A few years ago, I wrote a show called TICKLE ME, RED MONSTER. It was an autobiographical performance piece about a time in my life when I limbo-danced my way through the living rooms, parks and back yards of greater Los Angeles dressed in a variety of costumes performing at children's parties.


The more I explored the desperation that drove me to take the job in the first place, how Los Angeles itself played into my experience, and the rich themes driving the story, the clearer it became: this had to be a story seen through the eyes of a character who isn’t me.


And so the play became a feature length film which gave way to a series: HAPPY KIDS, the story of an Ivy-league trained actress named Megan Miller who casts her ego aside to take a job as a children’s party performer, only to find herself further in debt to her unforgiving boss -  an obsessive, jaded, paranoid professional clown. It is a sometimes funny, sometimes tragic tale that explores  – among other things – shame. Shame that comes from living with debt as well as shame about being so far away from your dreams.

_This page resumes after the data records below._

compound, space group, case, method, remark, result
triclinic C12H4F4At2O2, "P-1, No. 2", -, rVV10, -, cell volume per atom 14 Å3/atom
hexagonal Rh3CaGe2, "P6/mmm, No. 191", -, PET-MAD-S 1.6 (machine-learned potential), -, G_Hill 82.99 GPa; VRH Young's modulus 208.8 GPa; elastic stiffness coefficient c11 229.9 GPa; elastic stiffness coefficient c12 62.90 GPa; elastic stiffness coefficient c13 106.6 GPa; elastic stiffness coefficient c33 318.8 GPa
hexagonal Al3Cu, "P6_3/mmc, No. 194", fixed RhAl3 cell, LDA, -, density of states within about 0.2 eV of the Fermi energy 0.395 states/eV per atom
V4C2InSn, P-6m2, -, PBEsol, -, ΔHf -0.4 eV atom⁻¹
Sr2Cr2O5, Pmmm, spins ferromagnetic, optB86b-vdW, doubtful, net magnetic moment μ 0.5 μ_B/atom
MgHgZn2Se2S2, Cm, -, PBEsol, -, cell volume per atom 23 Å3/atom
rhombohedral RhCsS2, "R-3m, No. 166", -, PET-OMat-S (machine-learned potential), -, elastic stiffness coefficient c44 29.02 GPa; Poisson's ratio νH in the Hill approximation 0.276; polycrystalline P-wave velocity 4.319 km s⁻¹; isotropic aggregate VS 2.404 km s⁻¹; elastic-constant Debye temperature TD 281.1 K
rhombohedral Al3Ga4SbAs6, "R3m, No. 160", -, SG4, -, ΔHf -0.2 eV atom⁻¹
In4CuO7, C2/m, -, PBEsol, -, cell volume per atom 14 Å3/atom
tetragonal MnPdRhFe, "I-4m2, No. 119", at 9 GPa, LDA (VWN), -, density of states within about 0.2 eV of the Fermi energy 0.914 states/eV per atom; mean carrier speed at the Fermi energy 2.723 10⁵ m/s; maximum site-projected spin moment 2.894 Bohr magnetons
hexagonal Ni7V, "P-6m2, No. 187", -, mBEEF, doubtful: it includes the strain energy of another functional's geometry, ΔHf 0.0 eV atom⁻¹
Sc2S2Se, Immm, -, HSE06, -, distance from Se to its farthest first-shell neighbor 2.698 Å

Simulation summary

With PBEsol, we obtain for Si: silicon with 1 Cu and 2 H added, and 1 Si removed, in charge state −1, structure 759f85 an energy relative to the initial configuration of 0.01 eV.
Calculations on HfO2: monoclinic HfO2 with 2 N and 1 Si added, and 1 Hf and 1 O removed, structure 4d3100 with DFT (r2SCAN) yield an energy relative to the initial configuration of -1.26 eV.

DFT results

Formula	Space group	Case	Theory	Remark	Result
PuOF	P4/nmm	N substituting for O, 1 in 8	GGA-PBEsol	doubtful	density of states N(E) averaged over approximately EF ± 0.4 eV 1.549 states/eV per atom; spin polarisation near the Fermi level 100 %
rock salt BiGd	-	-	SOGGA	-	largest atomic spin magnetic moment 6.783 μ_B
NbSe2	No. 194	Ti dopant on a Nb site (TiNb) (site 2 of 2), Ti doping level: 25%	vdW-DF-C09	-	density of states N(E) averaged over approximately EF ± 0.4 eV 0.594 states/eV per atom
SnNi2Te2	No. 194	2D slab, 1L	HSE06+D3(BJ)	-	density of states N(E) averaged over approximately EF ± 0.2 eV 0.324 states/eV per atom
Ga2In2TeS3	No. 42	-	GGA-PBEsol	-	ΔEf -0.45 eV atom⁻¹
Al2GaN2P	No. 156	-	GGA-PBEsol	-	lowest zone-center optical phonon frequency (negative if imaginary) 107.7 cm⁻¹
Mo4WTi5Ta2	No. 139	-	r²SCAN	-	volume per atom 16.3 Å3/atom
(100)-oriented Zn2AuMn surface	No. 119	8.0 Å slab	GGA-PBEsol	-	electron work function 4.46 eV
AlZnPdRh	No. 99	-	HSE	-	density of states N(E) averaged over approximately EF ± 0.2 eV 0.216 states/eV per atom; mean carrier speed at the Fermi energy 8.320 10⁵ m/s
(001)-oriented In3Au4Pd2 surface	No. 15	7.6 Å slab	HSE	-	density of states N(E) averaged over approximately EF ± 0.2 eV 0.292 states/eV per atom
MgYPt2P2	P63/mmc	Lu substituting for Y, 1 in 6	BEEF-vdW	-	density of states N(E) averaged over approximately EF ± 0.4 eV 0.358 states/eV per atom
Zn3NiZr2	-	film with its surfaces parallel to the (10-10) planes, about 9 Å thick, orientation given in the ordered crystal's axes, with silver in place of the outermost zinc	HSE	-	magnetization M 0.38 μ_B/atom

With PET-OMat-S (machine-learned potential), we obtain for WC-type NbN (P-6m2) (+1.2% shear strain between [1-100] and [11-20]) (remark: without LO-TO splitting) a top zone-centre optical mode of 531 cm⁻¹.
With LDA, we obtain for rhombohedral indium oxide ((0001) plane strained biaxially by +2%, remaining dimensions unchanged) a calculated VBM–CBM gap of 0.73 eV. Measurements on unstrained In2O3 (corundum type, R-3c) find a band gap of 3.0 eV (approximate).
With PBEsol, we obtain for monoclinic GaInS$_{3}$ (C2/m, No. 12) a heat of formation of -0.53 eV/atom.
With r²SCAN+rVV10, we obtain for cubic FeCo$_{3}$ (Pm$\bar{3}$m, No. 221) a density of electronic states g(E) within roughly 0.2 eV on either side of the Fermi level of 0.586 states/eV per atom, a mean magnitude of the group velocity on the Fermi surface of 4.941 10⁵ m/s, a spin polarization ratio near the Fermi energy of -58.43 % and a largest on-site spin moment of 2.876 Bohr magnetons.
Calculations on ScInN2 (R-3m) (-1.2% biaxial strain in the (0001) plane) with PET-OMat-S (machine-learned potential) yield a cell volume per atom of 12.1 Å^3/atom.
With rev-vdW-DF2, we obtain for MoVS4 (P-6m2) (at 1 GPa) a density of electronic states g(E) within roughly 0.2 eV on either side of the Fermi level of 0.359 states/eV per atom, a spin polarization ratio near the Fermi energy of -34.17 % and a largest on-site spin moment of 0.631 Bohr magnetons.
With PBE, we obtain for InBPSb (Pmm2) a cell volume per atom of 22.0 Å^3/atom.
With PBEsol, we obtain for orthorhombic GaIn$_{3}$Sb$_{2}$P$_{2}$ (Cmm2, No. 35) (external pressure of 3 GPa) a cell volume per atom of 26.9 Å^3/atom.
## VOBrCl (C2)
r2SCAN+rVV10 results
maximum local moment m$_{max}$: 0.71 μ_B
net magnetization: 0.00 T
energy of the lowest non-ferromagnetic order relative to the ferromagnetic state: -10 meV per magnetic atom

DFT results

Q: What does r2SCAN meta-GGA give for an O atom (bonded to 2 Ga and 2 Zn; to 2 Ga and 1 Zn without the defect; 3.88 Å from the defect) at interstitial H (charge -1; as H on metal; nearest metals Ga at 1.6 Å, Zn at 2.0 Å, Ga at 2.8 Å, In at 3.0 Å and Ga at 3.3 Å) in amorphous InGaZnO$_{4}$ (a-InGaZnO$_{4}$) (remark: such values missed their lab check; a learned potential made the glass; usually not the lowest form at this charge; includes a lasting rearrangement of the glass; the sign means little, as η is near 1)?
A: The quadrupole coupling C_Q of ¹⁷O is 2.32 MHz and the field-gradient asymmetry η is 0.90.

I can absolutely relate to the feeling of hopelessness starting your adult life in debt evokes. The "student loan that shall not be named" was a looming, all-encompassing, grim and obsessive overlord that dominated every facet of my existence for a long time.  I know there are others who can relate to this – FORTY THREE MILLION Americans who live with this pressure as I write this. I’m making this film for all of us. It’s time to speak out and share these stories. I believe portraying the absurdity of these issues in a film could help diffuse the shame and hopelessness so we can work together to create more sustainable ways to fund higher education and address these problems so many face but so few talk about openly.


Not long ago, the student loan debt burden remained largely a private concern. As the complexities and economic impact of rising tuition costs and trillions in unpaid debt have attracted more of the public’s attention, however,  this private struggle has quickly become a “hot” topic across the country, from the White House to neighborhood cafes. The media, economists and policy-makers all see the threat of a mounting crisis that involves EIGHTY-SIX times more money than the subprime loan crisis that crushed the US economy in 2008.


I feel the time has never been better for a show like HAPPY KIDS to arrive on the scene.


It’s time to speak out and share our stories. My hope is that a deeply personal, narrative series like HAPPY KIDS will go beyond the studies and statistics to bring viewers into Meg’s world  to not only allow us to "play in her pain", but to also spark meaningful dialogue about the emotional and financial toll living with debt takes on a person’s life.